Importantly, PG&E’s proposal to reopen the original license renewal proceeding would also severely hamper public participation in the license renewal proceeding. As stated by the environmental and civic groups in their letter, involvement of the public in the license renewal decision-making process and “the protection that comes with it” cannot be assured, “unless the renewal process commences in a manner that recognizes that this is in many ways a new application.”
This is especially true since PG&E abandoned safety and environmental upgrades in 2016 when it entered into a settlement agreement with Friends of the Earth and others to close the reactors. Curran noted that PG&E unwittingly built the two reactors very close to the major Hosgri earthquake fault; questions remain about the adequacy of subsequent upgrades that fall short of a complete design overhaul to address earthquake risks.
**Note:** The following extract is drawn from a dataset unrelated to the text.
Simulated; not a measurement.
{"formula": "HgCo(SCN)4", "space_group": "I-4", "property": "magnetic ordering temperature, exchange couplings and magnons", "method": {"name": "r²SCAN fit to collinear orders' energies, with a classical Monte Carlo", "program": "The DFT code and UppASD 6.0.2", "known_error": "On insulators in our tests, it came within a quarter of the measured ordering temperature for 8 of 17, and was mostly too high."}, "notes": ["These values belong to the calculated collinear order, which may well not be the real one, and another order would have others.", "The couplings are from the energies of collinear orders, with the relaxed crystal held. 6 runs were made, in cells of up to 28 atoms. The k-meshes have 16 to 25 points.", "The Curie–Weiss temperature is much rougher than an ordering temperature, and can have the wrong sign where couplings compete.", "With the same couplings, quantum spins S would have mean-field and Curie–Weiss temperatures (S + 1)/S times as large as these classical ones.", "The values leave out spin–orbit coupling.", "The remaining notes are on the crystal's structure and ground state.", "r²SCAN can choose the wrong magnetic order, or give one to a crystal that really has none."], "caution": "Some of these results are doubtful; see the notes after them.", "values": {"curie_temperature_K": null}, "structure": {"cell": {"a": 11.1, "c": 4.589}, "sites": [["Hg", "2a", 0, 0, 0], ["Co", "2c", 0, 0.5, 0.25], ["C", "8g", 0.0742, 0.2777, 0.8883], ["N", "8g", 0.0451, 0.3632, 0.0183], ["S", "8g", 0.1179, 0.16, 0.7018]], "relaxed_in": "r²SCAN", "starting_structure": "a calculated one from the Materials Project"}, "ground_state": {"method": "r²SCAN", "program": "dft", "energy_above_hull_meV_per_atom": 293, "magnetic_order": "ferromagnetic", "kind_of_order_is_decided_in_this_method": false}, "notes_on_the_results": {"notes": ["The fit is too poor for any of the figures below to be given as a value. Such a misfit comes from couplings of more than two spins, from orbitals that are filled differently in different orders, or from longer couplings than could be fitted.", "They are fitted to E = −Σ J e·e over pairs of unit vectors, so a positive J favours parallel spins. There are 2 couplings, out to 8.2 Å, which take in those of longer bonds. The fit misses the energies by 0.03 meV per spin, where those energies span 0.19 meV per spin. The spins are Co 3.0 μB, by the orders' net moments.", "The chief couplings in meV, each with the first atom's number of such neighbours: Co–Co −0.06 (2 at 4.59 Å), +0.02 (8 at 8.18 Å).", "All of one atom's couplings add up to: Co +0.01 meV.", "Cooled in UppASD, the model ends in a spiral with a period of about 11 Å, 0.07 meV per spin below this order. That gain is 94.3% of the cooled state's energy. In that state the Co–Co pairs at 4.59 Å that are parallel in this order have a mean cosine of −0.87, and the Co–Co pairs at 8.18 Å that are parallel in this order have a mean cosine of +0.26.", "In a classical Monte Carlo (UppASD) the cooled state orders at 0.20 K, against 0.53 K in mean field. That state isn't the collinear order that was calculated. The Curie–Weiss temperature is +0.03 K for these classical spins.", "The remaining notes are on the crystal's structure and ground state.", "The magnetic order is undecided, since the lowest states are too close to rank with confidence.", "The gap depends on the order: in r²SCAN and on the same k-points, another state, with opposed spins and no net moment, has a gap that is 0.13 eV wider.", "Without a U, the gap in r²SCAN of a compound with moments on an open d shell can be several times too narrow."]}, "run_times": {"this_property": ["r²SCAN single point, 4 runs (28 atoms, spin-polarised): from 10 s (25 k-points) to 18 s (18 k-points) on 16 vCPUs (AMD EPYC), summing to 52 s.", "r²SCAN single point, 2 runs (28 atoms, 16 k-points, spin-polarised): 26 to 31 s each on 4 vCPUs (AMD EPYC).", "UppASD, classical Heisenberg Monte Carlo temperature scan with the model's ground state (1 spin and 5 couplings per cell, supercells of some thousands of spins): 24 s on 16 vCPUs (AMD EPYC).", "Together these used 24 vCPU-minutes."]}}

And even though the State of California Legislature voted in SB 846 to subsidize PG&E for re-applying for license renewal, the Legislature signaled its concern about earthquake risks by relying on the NRC to conduct a thorough license renewal review, even going so far as to anticipate that seismic safety upgrades and other improvements ordered by the NRC may make Diablo Canyon too expensive to warrant operation for another five years beyond 2024 and 2025.
“Just because PG&E and politicians in California want this old-age nuclear power plant to continue operating, doesn’t mean it should,” said Bill Allayaud, EWG’s California Director for Government Affairs. “Federal regulators at the NRC should not allow PG&E, which arguably has one of the worst safety records among any electric utility in the country, to short-cut the rules when it comes to a nuclear power plant that sits atop a web of fault lines and everyone agreed should be closed ASAP. Even one of NRC’s own senior safety inspectors urged Diablo Canyon be closed back in 2014 over concerns it could be damaged by an earthquake.”
“PG&E’s about-face seems to abandon our settlement agreement for Diablo’s retirement by 2025, which we have significantly relied on for nearly a decade,” said Hallie Templeton, Legal Director for Friends of the Earth. “We urge the NRC to approach this hazardous decision with the utmost caution. This cannot be achieved through hasty and potentially unlawful action, such as reviving a fully withdrawn and stale relicensing application.”
PG&E has already anticipated its next move if the NRC requires PG&E to submit a new and complete license renewal application: PG&E has asked the NRC to immediately exempt it from the timely renewal requirement for a nuclear plant to submit a license renewal application at least five years before the expiration date. This exemption, too, would be unprecedented and unjustifiable, given that PG&E let six years go by without investing in safety and environmental protections for future operation.
Linda Seeley, Mothers for Peace spokesperson, said, “PG&E acts like a child deserving special treatment when they have shown absolutely no evidence of cooperative behavior on how they will mitigate aging management and environmental risks that may have changed since PG&E abandoned its 2009 license renewal application.” She added, “The NRC must require PG&E to submit a new license renewal application with updated information on the seismic, environmental, and maintenance activities of the Diablo plant.”
The letter to the NRC concludes: “… in the interests of public health and safety, environmental protection, and the lawful, principled fair and open administration of NRC’s procedures and precedents, we ask you to soundly reject PG&E’s set of proposals to either restore the original license renewal proceeding or to grant PG&E a regulatory exemption from the timely renewal regulations.”